Reputation: 13
for example each line of a file contains something like this:
WordA WordB WordC:WordD WordE WordF
WordA WordB WordC:WordD WordE WordF
WordA WordB WordC:WordD WordE WordF
so i care only about WordC:WordD pattern, and in case of duplicates, i want to somehow retain only unique ones and discard repeated/duplicated ones.
for example, if i initially have lines like this:
cat dog bear:tiger mouse elephant
cat dog bear:lion wolf frog
cat mouse bear:tiger frog wolf
i want to get this result:
cat dog bear:tiger mouse elephant
cat dog bear:lion wolf frog
because, 3rd line's WordC:WordD pattern is duplicated.
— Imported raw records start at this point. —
First-principles data

At the r2SCAN shifted to the HSE06 gap level, PuO(CO3) (P63/mmc) shows a refractive index at 589 nm (across c) of 1.76 and a refractive index at 589 nm (along c) of 1.99.
At the r2SCAN with spin–orbit coupling level, C15H18N2O2 (P1) shows a valence spin splitting of 0.00 meV and a conduction spin splitting of 0.00 meV.
According to r2SCAN meta-GGA, Rh3Pt4Zn2 (C2/m, #12) has an electrons per atom (filled shells, Rh 4d) of 8.3, a band centre from the Fermi level (filled shells, Rh 4d) of -2.62 eV, an electrons per atom (filled shells, Pt 5d) of 9.0, a band centre from the Fermi level (filled shells, Pt 5d) of -3.63 eV, an electrons per atom (filled shells, Zn 3d) of 10 and a band centre from the Fermi level (filled shells, Zn 3d) of -7.24 eV.
According to r2SCAN+rVV10, CdSnSBr2 (Cmcm, #63) has a band centre from the valence band top (filled shells, S 3p) of -2.37 eV, an electrons per atom (filled shells, Br 4p) of 5.5 and a band centre from the valence band top (filled shells, Br 4p) of -2.45 eV.
According to r2SCAN meta-GGA, Y5Ni2Si (I4/mcm, #140) has a nearest neighbours (Ni–Ni) of 2.67 Å, a nearest neighbours (Y–Ni) of 2.86 Å and a nearest neighbours (Y–Si) of 3.16 Å.
At the r2SCAN+U level, W3O7F (Cmmm, #65) shows a bulk modulus of 265 GPa.
According to r2SCAN meta-GGA, Np-237 Mossbauer data on TlPbNpBr6 (P-31c, #163) has an isomer shift against NpAl2 (Np) of 29 mm/s.
At the r2SCAN with spin–orbit coupling level, Ba3BiSb (P21/c, #14) shows a r2SCAN gap with the coupling of 0.59 eV.
At the r2SCAN+rVV10 shifted to the HSE06 gap level, Te2SO7 (Pmn21, #31) shows an onset of direct absorption at 1 per μm of 5.01 eV, a theoretical onset above band gap of 0.06 eV, an onset of direct absorption at 10 per μm of 5.24 eV, a direct absorption at 589 nm of 0.00 per μm and an efficiency of an ideal solar cell 0.5 μm thick by direct absorption of 0.0 %.
At the r2SCAN meta-GGA level, Sr2PdZn2 (Amm2, #38) shows a nearest neighbours (Pd–Zn) of 2.63 Å, a nearest neighbours (Sr–Pd) of 3.18 Å and a nearest neighbours (Sr–Zn) of 3.18 Å.
According to r2SCAN+U, RbCrF6 (R-3) has an other spins edge below the valence band top of 1.42 eV and an other spins edge above the conduction band bottom of 0.90 eV.
According to r2SCAN meta-GGA, MgCoNiSn (F-43m, #216) has an elastic constant (C11) of 179 GPa, an elastic constant (C12) of 88.4 GPa and an elastic constant (C44) of 96.7 GPa.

Simulation summary

RbReO₄ (space group I4₁/a) by PBE => V/N 20 A^3/atom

So I have tried this but it prints all lines, even with duplicates:
awk '$0 ~ /.*[a-zA-Z]+:[a-zA-Z]+.*/ {if (!seen[$0]) {print; seen[$0] = 1}}' file.txt
Upvotes: 1
Views: 70
Reputation: 36848
I would harness GNU AWK
for this task following way, let file.txt
content be
cat dog bear:tiger mouse elephant
cat dog bear:lion wolf frog
cat mouse bear:tiger frog wolf
then
awk 'BEGIN{FPAT="[[:alpha:]]*:[[:alpha:]]*"}!arr[$1]++{print $1}' file.txt
gives output
bear:tiger
bear:lion
Explanation: I inform GNU AWK
that field is zero-or-more (*
) alphabetic characters followed by colon (:
) followed by zero-or-more (*
) alphabetic characters, thus in example there will be only one field which values are bear:tiger, bear:lion, bear:tiger then I use GNU AWK
way of getting unique value, which for getting unique lines look as follows
awk '!arr[$0]++' file.txt
In this case we need to use 1st field value ($1
) rather than whole line ($0
) and print
just that field not whole line (which is default action and thus applied when no action was explicitly given as in unique lines getter).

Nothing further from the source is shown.